Lastly, we have here brought before us the death that is moulded after Christ's as being

III. A Calm Slumber.

"When he had said this, he fell asleep." We need quiet ere we can sleep. This man at one moment had his ears stunned with the fierce yells of the cruel mob, and his body tortured with the sharp, rough stones, and the next moment, how far he was from it all! What a calm ensued on the wild fury !" He fell asleep," and they might do what they liked with the corpse, Stephen was at rest.

Now of course that image of sleep as a euphemism for death is no peculiar property of Christianity, but the ideas that it suggests to the Christian consciousness are the peculiar property of Christianity. Any of you that ever were in the Vatican will remember how you go down corridors with Pagan marbles on that side, and Christian ones on this. Against one wall, in long rows, stand the sad memorials, each of which has the despairing ending, "Farewell, farewell, for ever farewell." But on the other side there are carved no goddesses of slumber, or mourning genii, or quenched lamps, or wailing words, but sweet emblems of a renewed life, and the ever-recurring, gracious motto: "In hope." To the non-Christian that sleep is eternal; to the Christian that sleep is as sure of awaking as is the sleep of the body. The one affects the whole man; the Christian sleep affects only the body and the connexion with the outer world.
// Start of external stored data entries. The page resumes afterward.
Every entry in this file is a machine-learned estimate of what the listed functional would return, not a calculated or measured result. Some random noise has been added.

Property: solute segregation energy (energy with the dopant at its preferred interface site less that with it in the semiconductor); system: N on a host lattice site where Ir meets Si(111) (remark: an idealized interface); ML-estimated r2SCAN value: about -2.3 eV.
Question: For the B interstitial at the boundary between Si(110) and a film of YRh5 (relaxed from COD 1523668) (remark: an idealized interface), what is the segregation energy per dopant atom in ML-estimated r2SCAN? Answer: -4.62 eV.
Here the segregation energy per dopant atom for substitutional Al sitting between the ZrGe (FeB type) film and the Si(111) surface (remark: an idealized interface) is given by ML-estimated r2SCAN as -1.47 eV.
Within the ML-estimated r2SCAN approximation, the segregation energy per dopant atom for interstitial Na in the interfacial region of Nb3Ga/Ge(110) (remark: an idealized interface) takes the value -0.60 eV.
The ML-estimated r2SCAN number for the energy of segregation (dopant at the optimal interface site minus dopant in the semiconductor) of the Ag3Sn/Si(001) interface with an extra Zr atom between lattice sites (remark: an idealized interface) is -1.8 eV.
The predicted solute segregation energy (energy with the dopant at its preferred interface site less that with it in the semiconductor) for the HfSi/SiGe(001) interface with Sn at a site normally held by Si (remark: an idealized interface), using ML-estimated r2SCAN, is -0.05 eV.
This section concerns an interstitial vanadium atom at the interface of CuAl on SiGe(110) (remark: an idealized interface), whose segregation energy (final minus initial energy as the dopant leaves the semiconductor interior for the best interface site) in ML-estimated r2SCAN is -2.67 eV.
The ML-estimated r2SCAN prediction for the segregation energy per dopant atom of Ru at an interstitial site in the interfacial region of amorphous Al0.6Si0.4O1.7/Si(001) (remark: an idealized interface; a learned potential made the glass) is about -0.1 eV.
The ML-estimated r2SCAN segregation energy per atom (most stable interface position minus a position inside the semiconductor) for N on a host lattice site in the interfacial region of NiGe/Si(001) (remark: an idealized interface) is -2.3 eV.
The dopant segregation energy for Sb on a host lattice site in the interfacial region of amorphous SiO2/Ge(001) (remark: an idealized interface; a learned potential made the glass), according to ML-estimated r2SCAN, is about -0.42 eV.
What does ML-estimated r2SCAN give for the best-site segregation energy (interface minus semiconductor interior) of an interface between Ti3Sb and Si(001) containing Ga at a site normally held by Si (remark: an idealized interface)? -1.4 eV.
The ML-estimated r2SCAN number for the segregation energy (minimum dopant energy over interface sites minus its energy within the semiconductor) of the Pd_i defect at the interface of Si(110) with an overlayer of ZrSi2 (C49) (remark: an idealized interface) is -1.6 eV.
What does ML-estimated r2SCAN give for the dopant segregation energy of a single Ag interstitial in the interfacial region of Au (fcc)/Si(001) (remark: an idealized interface)? -2.3 eV.
For one W atom in an interstitial position at the Si(111) face beneath a layer of Mg (hcp) (remark: an idealized interface), ML-estimated r2SCAN gives the segregation energy (final minus initial energy as the dopant leaves the semiconductor interior for the best interface site) as about -1.0 eV.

"There is none other thing expressed,
But long disquiet merged in rest."

The Christian sleep of death does not seal the spirit in torpor. Seen from this side, death is sleep; seen from the other side death is awaking—waking to an intenser life than was ever experienced before; to a keenness of vitality compared with which the highest consciousness of existence and effort that we have ever known is but as the stirrings of a sleeper. "The drowsy pipe of halfawakened birds" does not contrast more with the fullthroated notes with which they welcome the sun, than does life here at its fullest and keenest with life yonder, with which, when we awake in Christ's likeness, we shall be satisfied.
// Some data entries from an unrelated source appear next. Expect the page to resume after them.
Rough figures, taken from calculations and perturbed at random.

We consider substitutional Se on Ge or Si sites at the Si0.75Ge0.25/Si(001) interface (1.69×10¹⁴ cm⁻²) (remark: the alloy is an ordered stand-in), for which the approximate hybrid DFT (HSE06) energy to transfer the dopant from the Si0.75Ge0.25 interior to the interface is 0.0 eV.
Approximate hybrid DFT (HSE06) | the (Be_In–V_P) defect complex in zinc-blende InP (F-43m) | metastable Ec − ε(2+/+) | 0.39 eV
Next is interfacial Na_i in Si0.75Ge0.25/Si(001) (1.69×10¹⁴ cm⁻²) (remark: the alloy is an ordered stand-in), where approximate DFT (r2SCAN) puts the energy change on moving from the main interface site to an interstitial site in the bulk of silicon at 0.17 eV.
Our approximate DFT (r2SCAN) estimate of the migration barrier along [0 1 0] for tin hopping between interstitial positions in InGaZnO4 (P2/m, ordered crystalline, 4+ charge state) (remark: In r2SCAN a form with the displaced host atom further from the guest, or the host further rearranged, lies up to 0.9 eV below the lowest compact form) is 1.5 eV.
System: the (Hf_Zr–V_Zr) defect complex in m-ZrO2 (remark: the host may rearrange around Hf_Zr–v_Zr(0); the host may rearrange around Hf_Zr–v_Zr(-1); Hf_Zr–v_Zr can rearrange into a lower defect); functional: approximate hybrid DFT (HSE06); Ec − ε(0/-): about 2.98 eV.
If you need the association energy ((Al_Si–Al_Si)^{+} from Al_Si^{0} + Al_Si^{+}, positive if bound) for the (Al_Si–Al_Si) defect complex in alpha-quartz SiO2 (P3_221), approximate DFT (r2SCAN) gives 0.2 eV.
If approximate PBE0 is used for the (Al_Zn–V_Zn) defect complex in wurtzite ZnO (P6_3mc), the resulting ε(0/-) − Ev is 1.97 eV.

I do not seek to blink the fact that, refine it how you may, and bring to bear Christian motives and principles as you will, the thing continues ugly and repellent. There is a sickly sentimentalism that tries to hide the hideousness of death by fine sayings about it—as artificial as the china wreaths of immortelles that one sometimes sees on graves. There is a hard materialism that refuses to recognize in death anything more than the natural end of natural processes, and so, in the most accurate sense of the expression, makes a man die the death of a dog. There is a recoiling dread of death which keeps many a man all his life in bondage, whenever he thinks about it. And I admit both that its repulsive features remain, and that, by a merciful provision, most men die quietly. But yet I say a Christian man who makes his life like Christ's, and his death like His, passing through the same physical experience as other men, does not die when he dies, but lives for evermore.

I beseech you, dear brethren, take the anodyne of death, the pledge of immortality, the life and death of Jesus Christ received by faith into our hearts. He that thus can, living, keep near the Master, so as to become like Him, will at the last be "conformable unto Hia death," and find that its blackness is lit up, even as the shadows on sunlit snow are heavenly blue, not black, and will pass from the imperfect conformities of life, by the way of a death moulded after Christ's pattern, to the perfect union where he shall be for ever with the Lord; and be " like Him, for he shall see Him as He is."